What you need to do:
Give the data again exactly, from its opening line through the line in which "Calculations on O3-lithium" appears.
──────────
With DFT (r2SCAN), we obtain for Mg$_{2}$MnCl$_{6}$ (C2/m) (ferromagnetic order) a net spin moment of 0.6 μ_B/atom.

With r²SCAN+rVV10, we obtain for Fe$_{3}$PdNi$_{12}$ (P4/mmm) a net spin moment of 1.1 μ_B/atom.

With DFT-LDA, we obtain for CsNpCuS$_{3}$ (Cmcm) a net spin moment of 0.5 μ_B/atom.

With DFT-LDA, we obtain for Ti$_{7}$In$_{4}$ (R$\bar{3}$m) (remark: doubtful) a net spin moment of 0.0 μ_B/atom.

Calculations on ScBi3Ru2O9 (C2/m) (at 10 GPa) with DFT (r2SCAN) yield a net spin moment of 0.1 μ_B/atom.

With hybrid DFT (HSE06), we obtain for Ti$_{4}$MoSe$_{8}$ (C2/m) a net spin moment of 0.1 μ_B/atom.

Calculations on O3-lithium chromite (alternating spin-up and spin-down (11$\bar{2}$0) planes) with PBE0 yield a net spin moment of 0.0 μ_B/atom.

Calculations on FeCo2Pb (Fm-3m) (on the lattice of FeCo2Ga) with WC yield a net spin moment of 1.2 μ_B/atom.

Calculations on nickel cyanamide (NiCN$_{2}$) (P6$_{3}$/mmc) (cell parameters taken from PbCN$_{2}$) with DFT (PBEsol) yield a net spin moment of 0.5 μ_B/atom.

With DFT-LDA, we obtain for CrBi4Te7 (C2/m) a net spin moment of 0.3 μ_B/atom.

With r²SCAN+rVV10, we obtain for CuFeO2 (C2/m) a net spin moment of 0.0 μ_B/atom. Measurements on CuFeO2 (delafossite, rhombohedral, R-3m) find a saturation moment per atom of 1.25 μB (powder, in a saturating field, 8 K, pulsed-field magnetization).

With DFT (r2SCAN), we obtain for Ta2WFe (P4/mmm) (spins alternating (110) planes) a net spin moment of 0.0 μ_B/atom.

Calculations on FeBiO$_{4}$ (I4$_{1}$md) with SCAN+rVV10 (remark: doubtful: a missing or small moment may come from starting with too little spin, or none) yield a net spin moment of 0.5 μ_B/atom.

Calculations on CrCoPt$_{2}$ (P4/mmm) ((001)-plane biaxial strain: +4.5%, cell clamped out of plane) with hybrid DFT (HSE06) (remark: doubtful: the cells may be in different spin or electronic states, so their differences needn't come from the stated change) yield a net spin moment of 1.5 μ_B/atom.

With hybrid DFT (HSE06), we obtain for GdCoPbSi$_{2}$ (C2) a net spin moment of 1.4 μ_B/atom.

Calculations on MnFe$_{6}$ (C2/m) with hybrid DFT (HSE06) (remark: not the ground state; doubtful: it relaxed to a cell whose proportions differ from the given one's by over 8%) yield a net spin moment of 3.1 μ_B/atom.

Calculations on MnGa$_{2}$SbO$_{8}$ (Cmmm) with TM yield a net spin moment of 0.2 μ_B/atom.

Calculations on MnFePtNi (Pmmm) ((001) biaxial strain, ε = +1.5%) with DFT (r2SCAN) yield a net spin moment of 0.0 μ_B/atom.

Calculations on SrFe2ZrO6 (P4/mmm) with WC yield a net spin moment of 0.5 μ_B/atom.

Calculations on DyPtPb (F$\bar{4}$3m) with DFT (PBEsol) (remark: not the ground state) yield a net spin moment of 1.6 μ_B/atom.

With DFT-LDA, we obtain for Mn2PdAuSb2 (P-4m2) a net spin moment of 1.5 μ_B/atom.

With TM, we obtain for FeCo4Ga (C2/m) a net spin moment of 1.5 μ_B/atom.

Calculations on LiLa2RuO6 (P21/c) (+2.4% biaxial strain in the (001) plane, other dimensions held) with DFT (r2SCAN) yield a net spin moment of 0.3 μ_B/atom.

Calculations on Ba$_{2}$LaIrO$_{6}$ (C2/m) ((001) biaxial strain, ε = -1%) with DFT (r2SCAN) yield a net spin moment of 0.2 μ_B/atom.

Calculations on LaCoAl$_{2}$ (Cmcm) with DFT (PBE) yield a net spin moment of 0.0 μ_B/atom.

Calculations on Co$_{4}$AuSn$_{5}$ (P4/mmm) with DFT (r2SCAN) yield a net spin moment of 0.4 μ_B/atom.

With DFT (r2SCAN), we obtain for Mn$_{2}$GeSe$_{4}$ (I$\bar{4}$2m) (-1.6% uniaxial strain parallel to [001]) (remark: doubtful: it relaxed to a cell whose proportions differ from the given one's by over 8%) a net spin moment of 0.0 μ_B/atom.

With DFT (PBEsol), we obtain for Cr$_{2}$TiW$_{2}$N$_{5}$ (P$\bar{6}$m2) (P$\bar{6}$m2 configuration, 10% heteroatomic pairs) a net spin moment of 0.1 μ_B/atom.

With DFT (r2SCAN), we obtain for Cu$_{2}$Cr$_{3}$TaS$_{8}$ (R$\bar{3}$m) (remark: not the ground state) a net spin moment of 0.6 μ_B/atom.

With DFT-LDA, we obtain for FeRhPdMn (I-4m2) a net spin moment of 0.0 μ_B/atom.

Calculations on Ti$_{2}$Co (I4/mmm) (uniaxial [110] strain of +2.4%, laterally clamped) with hybrid DFT (HSE06) yield a net spin moment of 0.2 μ_B/atom.

With DFT (PBEsol), we obtain for Ir$_{3}$Fe$_{3}$Pd (Cmcm) a net spin moment of 0.0 μ_B/atom.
──────────
Response to this exercise:
With DFT (r2SCAN), we obtain for Mg$_{2}$MnCl$_{6}$ (C2/m) (ferromagnetic order) a net spin moment of 0.6 μ_B/atom.

With r²SCAN+rVV10, we obtain for Fe$_{3}$PdNi$_{12}$ (P4/mmm) a net spin moment of 1.1 μ_B/atom.

With DFT-LDA, we obtain for CsNpCuS$_{3}$ (Cmcm) a net spin moment of 0.5 μ_B/atom.

With DFT-LDA, we obtain for Ti$_{7}$In$_{4}$ (R$\bar{3}$m) (remark: doubtful) a net spin moment of 0.0 μ_B/atom.

Calculations on ScBi3Ru2O9 (C2/m) (at 10 GPa) with DFT (r2SCAN) yield a net spin moment of 0.1 μ_B/atom.

With hybrid DFT (HSE06), we obtain for Ti$_{4}$MoSe$_{8}$ (C2/m) a net spin moment of 0.1 μ_B/atom.

Calculations on O3-lithium chromite (alternating spin-up and spin-down (11$\bar{2}$0) planes) with PBE0 yield a net spin moment of 0.0 μ_B/atom.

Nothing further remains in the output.